The film rightly observes that any efforts by women to gain strength will be attacked or co-opted by men if men are heavily involved in the process, so it suggests women create their own path. I admired this tactic of the film's second half because it follows my own line of reasoning on this matter, but at the same time this caused me to view it all-the-more critically, to ensure my personal bias wasn't bringing me to enjoy the film more than I might as a less-affected observer might be.
Were these stories of women profoundly changed and affected by Wonder Woman as a character - and a concept - more enjoyable to me because of my own story? Ultimately, it was a short vignette with a woman named Carmela Lane, shown in the image directly below this paragraph, who helped me realize a crucial point about this.
What Carmela's segment made me realize is that the joy we all get out of this character - or the dismissive annoyance, for some - is ultimately what the film's unified theory is: strong women affect us all, whether we want to see them and whether we don't, and those effects are why these women need to continue to appear - to inspire, to enrage, to demand change, to be seen as an enemy.
These characters mark us, the way Carmela's tattoo does. No matter how trivial or unimportant they seem, they're burned into the American culture, even if they're sometimes covered up. Some see them as artistic, while others see them the way they'd see a scar. But they're still there, waiting to be uncovered for those with the courage to wear them proudly - to wear the marks of what it means to seek feminine justice, to wear them as either tattoos or scars, proudly displayed or shamefully hidden. Ultimately, the decision of how these images emerge IS up to US, so it's not a bias to feel that pride, myself, because that's what those images mean to me. I think that's the point of the whole movie.
This is a film every woman who's ever looked out the window and thought about being a superhero should see. It's a film I want to make every man who bemoans the existence of superheroic women at my local comic shop. It's a film that I think is especially important for a younger audience, because it serves as an excellent primer about the struggles women have had in the media without being dry or overstated. I think it should be on kids' channels like Nickelodeon in the later hours meant for the 11-16 audience. I think it should be shown to people who commit violence against women.
I think those who understand what it means to be a woman and crave heroes will feel a sense of camaraderie for the profiled individuals and the stories told. I think those who don't understand may possibly get the beginning of an idea of what we're going through with this film.
I know that men don't often feel the same connection we feel toward our heroes, because we have to search for those marks on culture.

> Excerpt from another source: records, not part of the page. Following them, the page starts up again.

Approximate values from a learned model for real and hypothetical materials (not first-principles results).

With ML-r2SCAN+rVV10, we obtain for Fm-3m Au(100) on I-42d AgInS2(101) (remark: this method failed a lab check) a work of separation of 1.2 J/m². Calculations on orthorhombic Sc2Te3(001) covered by cubic SrZrO3(110) with ML-r2SCAN+rVV10 (remark: this method failed a lab check) yield a work of separation of 1.3 J/m².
# Properties predicted by machine learning (not simulated directly)

We ran ML-r2SCAN meta-GGA on a neutral vacant iron site in FeOF (space group Pmn2_1, #31) (Fe-rich chemical potentials) and found that its formation energy is 7.06 eV. We ran ML-r2SCAN meta-GGA on a neutral vacant oxygen site in Bi25RuO40 (space group R3, #146) (O-rich chemical potentials) and found that its formation energy is 2.22 eV. We ran ML-r2SCAN+rVV10 on a pair of Fr_Zr and Zr_Fr antisite defects in Fr2ZrSe3 (space group Cmcm, #63) (charge: 0) and found that its E_f (close antisite pair) is 3.13 eV. When Mg14ZnMnO16 (space group P4/mmm, #123) (calculated at 300 K) is calculated with ML-r2SCAN+U, the monoisotopic lattice thermal conductivity is 26.3 W/m-K. We ran ML-r2SCAN+rVV10 on tetragonal SrO2 (001) with a tetragonal Ni3P (110) overlayer (remark: this method failed a lab check) and found that its work per unit area to separate the interface into two free surfaces is 1.24 J/m2. When Fe4Te6O25 (space group Cmcm, #63) is calculated with ML-r2SCAN+U, the shear modulus G is 69 GPa. When Hg2CdF6 (space group Cmce) (at 300 K) is calculated with ML-r2SCAN meta-GGA, the monoisotopic lattice thermal conductivity is 1.78 W/m-K. When Nb(110) on OsO2(110) (rutile structure) is calculated with ML-r2SCAN+rVV10 (remark: this method failed a lab check), the reversible work per unit area to separate the interface into two free surfaces is 4.70 J/m2. We ran ML-r2SCAN meta-GGA on the Cr2S3 (0001) surface (space group R-3c, #167) and found that its IP is 6.13 eV. We ran ML-r2SCAN+rVV10 with HSE06 band edges on the face-centered cubic Al (111)/antifluorite K2S (111) contact (remark: this method failed a lab check) and found that its electron injection barrier is 1.90 eV. When the Sc5Bi4Se (3 1 0) surface (space group I4/m, #87) is calculated with ML-r2SCAN+rVV10, the work function φ is 3.89 eV. We ran ML-r2SCAN meta-GGA on a pair of Zn_Eu and Eu_Zn antisite defects in EuZn2P2 (space group P-3m1, #164) (charge: 0) and found that its E_f (close antisite pair) is 3.25 eV.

O<sub>20</sub>S<sub>3</sub>Te<sub>6</sub> in Pmn2<sub>1</sub>, orthorhombic
functional: ML-HSE06
predicted band gap: 4.59 eV

HgZn3Se4 in Amm2, at 300 K
functional: ML-r²SCAN+rVV10
κ<sub>lat</sub> without phonon-isotope scattering: 2.50 W/mK

CaO<sub>2</sub>Se in R-3m, rhombohedral, (21-34) surface plane, from the bulk band edges
functional: ML-r²SCAN+U
IP: 5.15 eV

film of hexagonal BeO(10-10) on monoclinic Ga<sub>2</sub>O<sub>3</sub>(100)
functional: ML-r²SCAN+rVV10 with HSE06 band edges
barrier height for holes going from BeO to Ga<sub>2</sub>O<sub>3</sub>: -0.24 eV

Male society works very hard to cover them up, to demand they hide themselves or to burn them off the face of history. So, when we find our heroic women, they become a part of us, in the same way as is discussed in a clip from BUFFY THE VAMPIRE SLAYER in the film that hits a major issue in what I believe is the future for the feminist movement, that it's time to stop fighting the battles established as acceptablefor us to fight by men and find our own tattoos to mark the symbols of what we believe to be important, discover our own symbols, our own scars that we can hold up to the light and say that this is who we are and we get to decide what fight we're willing to fight for.
When we all actually do that, we're all Wonder Women.